What Are the Odds?
Elementary Probability

Sandra LaFave
West Valley College

What does it mean to say there’s a certain probability that an event will occur, or that “the odds” favor or oppose a certain event?

It depends whether you mean

·         Classical Probability, or

·         Relative Frequency, or

·         Subjective Probability

I.  Classical Probability

Also called the a priori theory of probability, it is associated with the mathematicians Pascal and Fermat.

Paradigm: card games in which the deck contains a fixed number of cards

The probability (P) of an event (a) equals the number of possible favorable outcomes (f) divided by the total number of possible outcomes (n).  Or,

The classical theory assumes that all possible outcomes are equally likely, and that we know n.  For example, we know the number of cards in a deck of regular cards (n = 52, for the first draw), and we assume that the deck is fair, i.e., that every card has an equal chance of being drawn. What is the probability that I’ll draw an ace, if there are four aces in the deck?

P(a) = 4/52, or 1/13, or .0769 or 7.69%

Once I’ve drawn a card, and it’s, say, not an ace, the probability that the next draw yields an ace goes up, since n has gone down.

P(a) = 4/51, or .0784 or 7.84%

As n gets smaller and no aces are drawn, the probability of an ace on the next draw increases dramatically.

If all the possible outcomes are known and equally likely, then classical probability yields a definite number every time.

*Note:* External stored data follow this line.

0.5311], ["Ga", 0.0, 0.5, 0.4892], ["Ga", 0.1667, 0.8333, 0.4892], ["Ga", 0.0, 0.0, 0.4892], ["Ga", 0.1667, 0.3333, 0.4892], ["Ga", 0.3333, 0.6667, 0.4892], ["Ga", 0.3333, 0.1667, 0.4892], ["Ga", 0.5, 0.5, 0.4892], ["Ga", 0.6667, 0.8333, 0.4892], ["Ga", 0.5, 0.0, 0.4892], ["Ga", 0.6667, 0.3333, 0.4892], ["Ga", 0.8333, 0.6667, 0.4892], ["Ga", 0.8333, 0.1667, 0.4892], ["N", 0.1667, 0.6667, 0.4755], ["N", 0.3333, 1.0, 0.4755], ["N", 0.1667, 0.1667, 0.4755], ["N", 0.3333, 0.5, 0.4755], ["N", 0.5, 0.8333, 0.4755], ["N", 0.5, 0.3333, 0.4755], ["N", 0.6667, 0.6667, 0.4755], ["N", 0.8333, 1.0, 0.4755], ["N", 0.6667, 0.1667, 0.4755], ["N", 0.8333, 0.5, 0.4755], ["N", 0.0, 0.8333, 0.4755], ["N", 1.0, 0.3333, 0.4755], ["Ga", 0.1667, 0.6667, 0.4336], ["Ga", 0.3333, 1.0, 0.4336], ["Ga", 0.1667, 0.1667, 0.4336], ["Ga", 0.3333, 0.5, 0.4336], ["Ga", 0.5, 0.8333, 0.4336], ["Ga", 0.5, 0.3333, 0.4336], ["Ga", 0.6667, 0.6667, 0.4336], ["Ga", 0.8333, 1.0, 0.4336], ["Ga", 0.6667, 0.1667, 0.4336], ["Ga", 0.8333, 0.5, 0.4336], ["Ga", 0.0, 0.8333, 0.4336], ["Ga", 1.0, 0.3333, 0.4336], ["N", 0.0, 0.5, 0.4199], ["N", 0.1667, 0.8333, 0.4199], ["N", 0.0, 0.0, 0.4199], ["N", 0.1667, 0.3333, 0.4199], ["N", 0.3333, 0.6667, 0.4199], ["N", 0.3333, 0.1667, 0.4199], ["N", 0.5, 0.5, 0.4199], ["N", 0.6667, 0.8333, 0.4199], ["N", 0.5, 0.0, 0.4199], ["N", 0.6667, 0.3333, 0.4199], ["N", 0.8333, 0.6667, 0.4199], ["N", 0.8333, 0.1667, 0.4199], ["Ga", 0.0, 0.5, 0.3781], ["Ga", 0.1667, 0.8333, 0.3781], ["Ga", 0.0, 0.0, 0.3781], ["Ga", 0.1667, 0.3333, 0.3781], ["Ga", 0.3333, 0.6667, 0.3781], ["Ga", 0.3333, 0.1667, 0.3781], ["Ga", 0.5, 0.5, 0.3781], ["Ga", 0.6667, 0.8333, 0.3781], ["Ga", 0.5, 0.0, 0.3781], ["Ga", 0.6667, 0.3333, 0.3781], ["Ga", 0.8333, 0.6667, 0.3781], ["Ga", 0.8333, 0.1667, 0.3781], ["N", 0.1667, 0.6667, 0.3644], ["N", 0.3333, 1.0, 0.3644], ["N", 0.1667, 0.1667, 0.3644], ["N", 0.3333, 0.5, 0.3644], ["N", 0.5, 0.8333, 0.3644], ["N", 0.5, 0.3333, 0.3644], ["N", 0.6667, 0.6667, 0.3644], ["N", 0.8333, 1.0, 0.3644], ["N", 0.6667, 0.1667, 0.3644], ["N", 0.8333, 0.5, 0.3644], ["N", 0.0, 0.8333, 0.3644], ["N", 1.0, 0.3333, 0.3644], ["H", 0.3333, 1.0, 0.3425], ["H", 0.1667, 0.1667, 0.3425], ["H", 0.3333, 0.5, 0.3425], ["H", 0.5, 0.8333, 0.3425], ["H", 0.6667, 0.6667, 0.3425], ["H", 0.6667, 0.1667, 0.3425], ["H", 0.8333, 0.5, 0.3425], ["H", 0.0, 0.8333, 0.3425], ["H", 1.0, 0.3333, 0.3425], ["Ga", 0.0018, 0.5007, 0.9995], ["Ga", 0.1662, 0.8305, 0.0015], ["Ga", 0.0038, 0.9978, 0.0004], ["Ga", 0.167, 0.3365, 0.9996], ["Ga", 0.3247, 0.6613, 0.9956], ["Ga", 0.3317, 0.1669, 0.9998], ["Ga", 0.4953, 0.5012, 0.0001], ["Ga", 0.6628, 0.8344, 0.0008], ["Ga", 0.4995, 0.9992, 0.004], ["Ga", 0.6655, 0.3334, 0.003], ["Ga", 0.8314, 0.6666, 0.0021], ["Ga", 0.8346, 0.1683, 0.0002], ["N", 0.1655, 0.6644, 0.0137], ["N", 0.3318, 0.9997, 0.0141], ["N", 0.1666, 0.1649, 0.0141], ["N", 0.3334, 0.5011, 0.0145], ["N", 0.4964, 0.8302, 0.0143], ["N", 0.4991, 0.3354, 0.0135], ["N", 0.6637, 0.6673, 0.0135], ["N", 0.835, 0.0002, 0.0124], ["N", 0.6689, 0.1681, 0.0153], ["N", 0.8327, 0.5001, 0.014], ["N", 0.9992, 0.8316, 0.015], ["N", 0.0004, 0.3341, 0.0137], ["Ga", 0.1675, 0.6658, 0.0552], ["Ga", 0.3324, 0.0, 0.0559], ["Ga", 0.1668, 0.1668, 0.0555], ["Ga", 0.3332, 0.5007, 0.0553], ["Ga", 0.4984, 0.8312, 0.0556], ["Ga", 0.4992, 0.334, 0.0556], ["Ga", 0.6655, 0.6664, 0.0556], ["Ga", 0.8338, 0.0002, 0.0551], ["Ga", 0.6678, 0.167, 0.0565], ["Ga", 0.8343, 0.5004, 0.0558], ["Ga", 0.0003, 0.8336, 0.0562], ["Ga", 0.0009, 0.334, 0.0554], ["N", 0.0, 0.5, 0.0693], ["N", 0.1667, 0.8333, 0.0693], ["N", 0.0, 0.0, 0.0693], ["N", 0.1667, 0.3333, 0.0693], ["N", 0.3333, 0.6667, 0.0693], ["N", 0.3333, 0.1667, 0.0693], ["N", 0.5, 0.5, 0.0693], ["N", 0.6667, 0.8333, 0.0693], ["N", 0.5, 0.0, 0.0693], ["N", 0.6667, 0.3333, 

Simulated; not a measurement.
{"formula": "ScIrAl5", "space_group": "P4/mmm", "property": "orbital make-up of the electronic states", "method": {"name": "r²SCAN, with Löwdin's projections of the states", "program": "our DFT code", "known_error": "In our tests on 61 crystals, our DFT code and VASP agreed within 0.05 eV on a centre and 1 point on a share nine times in ten, but another choice of orbitals often changes a share by 10 to 60% of itself, and typically moves a centre by 0.1 eV, or by 0.3 for an early metal's d and 0.7 for a metal's p."}, "notes": ["Our DFT code projects the states on free atoms' orbitals, made orthogonal by Löwdin's method, and our own script averages over energy, so counts and shares are approximate.", "A shell's centre is the mean energy of the middle 80% of its filled states, over all its element's atoms, and its marks are the means around their 10% and 90% points. Its count includes its share of the bonds, so a formally empty shell has one too.", "Energies are from the Fermi level, and states are counted down to −12 eV, or −17 for Sc 3d and Al 3p. A shell may have gaps between its marks, so its centre is a mean and needn't be a level. Weight in a distant band can pull a mark far out, and the centre too.", "Densities of states are of both spins, and are converged to about 5%, except beside narrow peaks and in dips. Those at the Fermi level are averaged over about 0.1 eV, so beside a steep edge they take in its tail.", "The rest of the states lies in shells that aren't named, such as most elements' outer s, or in no orbital, as between the atoms. Most metals' empty p shells aren't projected on, so their neighbours' counts and shares take in part of that weight.", "The d shell of Sc is wide enough to take in part of the neighbours' states, so its weight in the filled states and at the Fermi level can be too high.", "These states are calculated without spin–orbit coupling, which would split Ir 5d."], "values": {"filled_shells": {"Sc 3d": {"electrons_per_atom": 2.2, "centre_eV": -2.22, "lower_mark_eV": -5.6, "upper_mark_eV": -0.4}, "Ir 5d": {"electrons_per_atom": 8.2, "centre_eV": -3.85, "lower_mark_eV": -5.7, "upper_mark_eV": -1.8}, "Al 3p": {"electrons_per_atom": 2.1, "centre_eV": -3.82, "lower_mark_eV": -7.7, "upper_mark_eV": -1.0}}, "states_at_the_fermi_level_per_eV_per_atom": 0.27, "mean_states_per_eV_per_atom_in_ranges_from_the_fermi_level": {"−1.5 to 0 eV": 0.33, "−0.3 to 0 eV": 0.29, "0 to 0.3 eV": 0.25, "0 to 1.5 eV": 0.37}, "shares_at_the_fermi_level_percent": {"Al 3p": 46, "Sc 3d": 28, "Ir 5d": 14, "the rest": 11}, "states_at_the_fermi_level_per_eV_per_atom_of_its_element": {"Sc 3d": 0.54, "Ir 5d": 0.27, "Al 3p": 0.18}}, "structure": {"cell": {"a": 4.214, "c": 6.706}, "sites": [["Sc", "1a", 0, 0, 0], ["Ir", "1b", 0, 0, 0.5], ["Al", "1c", 0.5, 0.5, 0], ["Al", "4i", 0, 0.5, 0.2978]], "relaxed_in": "r²SCAN", "starting_structure": "a calculated one from the Open Quantum Materials Database"}, "ground_state": {"method": "r²SCAN", "program": "our DFT code", "energy_above_hull_meV_per_atom": 7, "magnetic_order": "none"}, "notes_on_the_results": {"notes": ["Within 1.5 eV of the Fermi level the density of states, per eV and atom and averaged over about 0.1 eV, is highest (0.69) at the upper end of that range. Within 1.5 eV of the Fermi level it is lowest (0.25) at +0.20 eV."]}, "run_times": {"this_property": ["Our DFT code, r²SCAN single point with density of states (7 atoms, 486 k-points, 2,560-point k-mesh for the density of states): 21 s on 4 vCPUs (AMD EPYC)."]}}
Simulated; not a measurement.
{"film": "Ir", "face": "Ir(111)", "precursor": "Ir(MeCp)(chd)", "co_reactants": ["NH3", "H2"], "abbreviations": {"MeCpH": "1-methylcyclopentadiene, C6H8", "MeCp": "methylcyclopentadienyl, C6H7", "chd": "1,3-cyclohexadiene, C6H8", "C6H6": "benzene, C6H6"}, "about": "A calculated cycle of thermal atomic layer deposition (ALD), in growth on one face of the film itself, so it says nothing of nucleation on another material. Its values are calculated, and use a measurement only where they say so. The precursor and the process may never have been tried, and volatility wasn't calculated. * marks an adsorbed species, (g) a gas and (s) a solid. Formulas show which atoms are joined, and no multiple bonds.", "caveat": "In rev-vdW-DF2's tests of this slab with Cl, CO and an adatom, a finer k-mesh than the energies' moved an energy of adsorption by up to 0.02 eV (1.0%), a wider cell (where the site was the same) by 0.05 eV (2.3%), and more held layers by 0.06 eV (2.9%), where the percentages are of those energies' mean size.", "series": ["Thermal ALD on Ir(111) with NH3 and then H2, in which the metal's precursor changes", "Thermal ALD on Ir(111) from Ir(MeCp)(chd), in which the co-reactant changes", "Thermal ALD from Ir(MeCp)(chd) and NH3 and then H2, in which the film or its face changes"], "conditions": "Ir(MeCp)(chd) at 10 Pa for 2 s, then NH3 at 100 Pa for 10 s, then H2 at 100 Pa for 10 s, each followed by 5 s in vacuum.", "method": {"slab": "The slab was cut from the crystal at rev-vdW-DF2's lattice (a = 3.859 Å), and is 11.1 Å thick, with its lowest 67% of atoms held.", "dft": "Plane-wave PAW DFT in our DFT code. Each adsorbed fragment and each step was calculated alone on a slab about 11 to 14 Å wide. Learned potentials proposed poses and paths, and rev-vdW-DF2 gave the structures and the adsorbates' harmonic vibrations. r²SCAN+rVV10, optB88-vdW and RPBE are single points on those. optB88-vdW is close kin to rev-vdW-DF2, so their agreement shows little. RPBE has no dispersion, and can leave a molecule unbound on those structures, which acts as a false barrier to its landing, so its kinetics means little for bulky precursors.", "network": "The steps were listed by rule: the loss of each ligand, the scissions of small fragments, chosen transfers of H and of ligands, and the ways to volatile products. A step outside that list may be faster. A metal complex or silane that any of our cycles doses is taken only in the pose in which it lands, even where a step makes it on the face. Some have a form that is lower by 0.2 to about 2 eV, so such a step can be far too slow. A larger ligand breaks down only by the one or two routes that a rough search with the learned potential PET-MAD found easiest, and takes H in one order. That choice matters: for one Ru precursor, adding other cycles' carbon fragments cut the growth 7 to 600 times, and the precursor's own deposition thousands of times.", "rates": "Harmonic transition-state theory, on the adsorbates' own modes less a saddle's lowest, with those under 50 cm⁻¹ raised to that, and ideal gases with their full entropy. There's no tunnelling, and equivalent paths count once. Diffusion and a molecule's landing in its adsorbed state are assumed to have no barrier. An atom joins or leaves a solid, with no barrier, as a bare adatom. On a flat face a lone one usually lies well above the solid, so the last ligand may leave more easily at a real step or island. A metal atom can also do so with one of the face's O, as at a kink, and in a further run with one halogen. Either can give etching, which may or may not be real. Where DFT's layers of a compound film's own elements, or of Al or Zn, gather into islands, atoms also pass straight between those and the solids, which can speed etching as well as growth, though a step's values are a lone adatom's. Other atoms first have to leave theirs.", "simulation": "Our own mean-field rate equations, with 15 sites a nm² and nothing fitted to measurements, ran from the clean face until the cycles repeated, or for 20 to 100 cycles. A longer run, or shorter time steps, can change an outcome, even one that isn't marked as still changing. By-products never return, one with a metal, Si or B but no C or H leaves no faster than its vapour pressure in that functional allows (where it isn't also a reactant, and the calculated solids and 100 Pa of O2 can make it up; RPBE's is often many powers of ten above the others', and can give false etching), and the face keeps its structure. In a cycle, residues stay on top and block the face, and a solid that their chemical potentials favour is only noted. The precursor was also run by itself, on the steps that all its cycles on this face share, and once more with its metal's carbides, nitrides, oxides and phosphides free to grow and one atomic layer of the film within reach. Any carbon of its own can also become graphite, with no barrier, in a third such run, and in no other. No other solid has a surface of its own, so the model can miss the growth of an oxide that ends a real window.", "crowding": "A fragment's binding weakens as in DFT's layers of it, or of one with the same two or more atoms other than H, and steeply beyond the densest, which a small cell can make too sharp for a large ligand. Any other, and NH3, is raised by the layer's spreading pressure times its van der Waals footprint, and if it's volatile by at most its binding. A gas with a calculated vapour pressure counts as volatile above 1e-4 Pa, a sharp switch that can itself set an onset. A metal complex's saddle is raised as its reactants are, and any other by the mean of its two sides. There are no hydrogen bonds between unlike species, so NH3 and H2O are hindered too much. In 267 of our rev-vdW-DF2 calculations of a fragment or a saddle in a layer of another, made after this rule was chosen, the mean rise was 0.60 eV, and 0.93 eV by this rule, whose mean error was 0.45 eV (68% of the rises' mean size). 67% of those layers were of O, H, NH or Cp, and 89% on pure metals. A full layer can jam, since a step's products need their whole size in it, which can give a false lack of growth. Growth can be very sensitive to those sizes: making one residue 7% smaller cut one cycle's a hundredfold, and giving fragments that differ only in H their own sizes, in place of one, moved some onsets by over 200 K, in several functionals alike. The model also assumes that H crowds only H, that bare metal atoms crowd only each other, that a co-reactant's own O, N, halogen, Si, B, Al or Zn species crowd only each other (but for O beside a halide or oxide precursor), and that all the rest crowd each other. In DFT's layers those groups do crowd each other. The assumption stands in for a real layer's defects and for reactions on top of it, so the groups' amounts can add up to more than a real face holds. One further run has a single group."}, "checks_against_measurements": ["This model missed our pass mark against published processes (70% of each outcome right, and temperatures within 50 K, better than guessing their median and 75% in order). So did an earlier version, whose cases guided its changes. It ran at its own doses, on flat faces, and is fitted to no case, but wasn't built blind to any. Growth counted, self-limited or not, at any temperature that the paper tried, unless one foreign solid stayed favoured. The figures are rev-vdW-DF2's. Its new cases are too few for a pass. Of 6 processes that grew the metal, it grew it in 3, but all of those are just old cases with one more dose. In 6 that grew an oxide or a nitride, it grew no metal, but nothing else either. For 7 precursors, its temperatures of decomposition were a mean 226 K from the published ones (43% of the absolute temperature; +162 K with its sign), or 123 K (24%; +37 K) if their carbon can become graphite, against 85 K for guessing their median. Many of the published ones are only upper bounds, and one is disputed. On the old cases, which are no test of the changes, it grew the metal in 19 of the 24 that did (RPBE in 4, and rev-vdW-DF2 in 1 if every adsorbate crowds every other), and wrongly in 3 of the 11 that didn't. It was off by 78 K (16%; +58 K) in 18 lowest reported temperatures of growth, against 47 K for guessing, and by 267 K (50%; +255 K) in 8 of decomposition, or 126 K (24%; +37 K) with graphite, against 86 K. Temperatures outside 50 to 650 °C count as those ends, and without graphite 9 of the 15 precursors didn't decompose below 650 °C. Most of the processes that grew the metal burn the ligands of Ru, Rh or Ir, and none confirms the model's growth from a chloride, or of a silicide or an aluminide.", "Against the tabulated enthalpies of 26 whole reactions of 12 precursors (halides, carbonyls and RuO₄), for each molecule of precursor, the mean absolute error was 1.57 eV (47% of the mean size) in rev-vdW-DF2, 1.59 (47%) in r²SCAN+rVV10, 1.94 (57%) in optB88-vdW and 1.76 (52%) in RPBE. Every one was too far uphill in every method, so the methods' spread doesn't show this error. VASP repeated three of them in all but RPBE, and was a further 0.05 to 0.36 eV uphill (2% to 13% of the error). In rev-vdW-DF2, 93 differences between them of over 0.3 eV (5.1 on average) were 15% off, and 95% had the right sign. So rev-vdW-DF2 missed our pass mark (0.5 eV and 15%). For 3 that burn two precursors' ligands, the mean absolute error was 5.53 eV (8.9% of the mean size) in rev-vdW-DF2, 4.46 (7.1%) in r²SCAN+rVV10, 5.67 (9.1%) in optB88-vdW and 4.88 (7.8%) in RPBE. So rev-vdW-DF2 missed our pass mark (the same).", "Against 15 barriers of small molecules on Ru, Rh, Ir and NiAl, derived from measurements (three are those of functionals that match molecular beams, one of them RPBE), the mean absolute error was 0.41 eV (46% of the mean size) in rev-vdW-DF2, 0.50 (55%) in r²SCAN+rVV10, 0.35 (39%) in optB88-vdW and 0.16 (18%) in RPBE. On average rev-vdW-DF2 put the 7 from the gas 0.56 eV (77%) too low, the 5 splittings on the surface 0.29 eV (31%) too low and the 3 recombinations 0.28 eV (22%) too high. In rev-vdW-DF2, 29 differences between them of over 0.2 eV (0.87 on average) were 58% off, and 86% had the right sign. So rev-vdW-DF2 missed our pass mark (0.2 eV and 25%, with differences under 50% off and 85% right in sign). RPBE met it. Trends between faces are barely tested. No measured case had a halogen, a precursor or a large ligand, or was on Mo or a silicide.", "Against 9 binding energies of H, O and small molecules on Ru, Rh and Ir, derived from measurements, the mean absolute error was 0.33 eV (29% of the mean size) in rev-vdW-DF2, 0.49 (43%) in r²SCAN+rVV10, 0.33 (29%) in optB88-vdW and 0.29 (25%) in RPBE. In rev-vdW-DF2, all of them were too strong. RPBE's error is mostly that of NH₃ and two alkanes, which it binds too weakly or not at all. In rev-vdW-DF2, 7 differences between them of over 0.2 eV (0.61 on average) were 25% off, and 100% had the right sign. So rev-vdW-DF2 missed our pass mark (0.2 eV and 25%, with differences under 50% off and 85% right in sign). Trends between faces are barely tested. No measured case had a halogen, a 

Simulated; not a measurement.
{"molecule": "Hf(NH2)(NMe2)3", "what": "How amidotris(dimethylamido)hafnium ionises, takes up an electron and breaks into ions, in the gas", "formula": "C6H20HfN4", "ligands": {"NH2": "amido", "NMe2": "dimethylamido"}, "about": "Each species is calculated as one molecule in vacuum, in its lowest form found. Molecules are chosen to fill series, and some have never been made.", "series": ["The ions of Hf(NMe2)3X, in the gas", "The ions of Hf(NH2)X3, in the gas", "The ions of Hf(NH2)₄₋ₙ(NMe2)ₙ, in the gas", "The ions of Hf(NH2)(NMe2)ₙ, in the gas", "Ions by the loss of X from Hf(NMe2)3X, in the gas", "Ions by the loss of NH2 from Hf(NH2)X3, in the gas", "Ions by the loss of NH2 from Hf(NH2)₄₋ₙ(NMe2)ₙ, in the gas", "Ions by the loss of NH2 from Hf(NH2)(NMe2)ₙ, in the gas", "Ions by the loss of NMe2 from Hf(NMe2)3X, in the gas", "Ions by the loss of X from Hf(NH2)X3, in the gas", "Ions by the loss of NMe2 from Hf(NH2)₄₋ₙ(NMe2)ₙ, in the gas", "Ions by the loss of NMe2 from Hf(NH2)(NMe2)ₙ, in the gas"], "method": {"program": "PySCF 2.15.1, with density fitting. Our own code converges most of its orbitals, by direct minimisation, moves the atoms, and does some of its sums in a faster order.", "structures": "Relaxed in ωB97X-D3(BJ) and def2-TZVP (def2-SVP on C and H past 12 atoms), with core potentials beyond Kr, and with diffuse s and p functions for an anion. Differences of its forces gave the harmonic vibrations.", "search": "A neutral's shapes, conformers and spins were searched with the learned potential OrbMol-v2, and then with DFT. Each ion was relaxed in its likely spins, first in def2-SVP, from the neutral's structure, from forms that the potential proposed and, with up to 8 atoms, from stretched and bent ones. It's the lowest form that any start reached, even if its bonds changed. Other isomers weren't searched for, and may lie lower.", "energies": "Differences of single points on those structures, with all electrons and scalar relativity (X2C), in x2c-TZVPPall with diffuse s, p and d functions (on H, x2c-TZVPall with a diffuse s). Each electronic state is the lowest found in ωB97X-D3(BJ), and the other methods start from it. Open shells are unrestricted, and so is a singlet where that was found to lower it. The main method is ωB97M-V, whose VV10 term is added after convergence, and B2GP-PLYP is a double hybrid. Each species has the spin that is lowest in ωB97M-V, unless all three other functionals put another lower. PBE0, and r²SCAN more so, tend to spread a hole or an extra electron too widely, which makes such ions too stable. An anion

It doesn’t generalize; its answer is quite specific. Classical probability doesn’t concern itself with sample size or representativeness.

The results of classical probability obey the Law of Large Numbers. That is, the results will be closer and closer to the percentages predicted the more often we carry out the draw. If we draw the first card from a fair deck one million times, we’ll find that we will get an ace in very close to 7.7% of the cases. This is why casinos consistently make a profit on the games they offer; they know the odds.

II. The Gambler’s Fallacy

Suppose you’re playing a game in which all outcomes are equally likely (e.g., rolling dice), and you are on a losing streak.  You commit the Gambler’s Fallacy if you believe your losing streak makes it more likely that you’ll roll the numbers you want on the next roll (because you’re “due”). The truth is that your odds don’t change; you start over with each roll.

III.  Relative Frequency

We need to use relative frequency probability when the number of possible outcomes (n) is so large we can’t observe all of them. For example, what is the probability that a 60-year-old woman will die of a heart attack within ten years? We can’t observe all 60-year-old women.

But we can predict the probability for random typical women who resemble one another, if we observe enough of them. Here is where we need to watch for the fallacy of hasty generalization, because size and representativeness of the sample really matter here. We need to make sure we observe enough instances (n should be large enough), and the ones we observe need to be typical.

P(a) = observed f / observed n

The probability of 60-year-old women dying of a heart attack within ten years (a) equals the number of 60- year-olds who do die of a heart attack within ten years (f), divided by all comparable 60-year-old women (n).  So if we observed 1000 60-year-old women over ten years, and observed that 35 of them died of heart attacks, we could say the probability of a random 60-year-old woman dying of a heart attack is around 3.5% (35/1000).

P(a) = 35 / 1000

There’s always the chance that our numbers are unreliable because our sample is unrepresentative. But these results are very reliable if the sample is representative and over 1500 (2% margin of error).

Naturally, we can’t predict with certainty for any particular woman. If we could, we wouldn’t need probability theory.

IV.  Subjective Probability

This has more to do with sociology and salesmanship than with statistics. What odds will you take? Those are the odds you get on the subjectivist theory. It’s called subjectivist because it relies only on what people are willing to bet. What odds are offered? Whatever the parties agree to; this isn’t an objective matter. The odds you get when you bet at the racetrack are of this type. The people who run the track make odds they think the customers will find attractive enough to bet on. People who follow racing closely think they are knowledgeable about the horses, but any horse in the race can win. (If the outcome were based on objective probabilities, then a smart player could win consistently.) But the track and the OTB want to make money, don’t they? If you’re willing to bet on a long shot, you can take your chances.

So what kind of probability applies to winning the lottery? To whether the Giants will win the next World Series?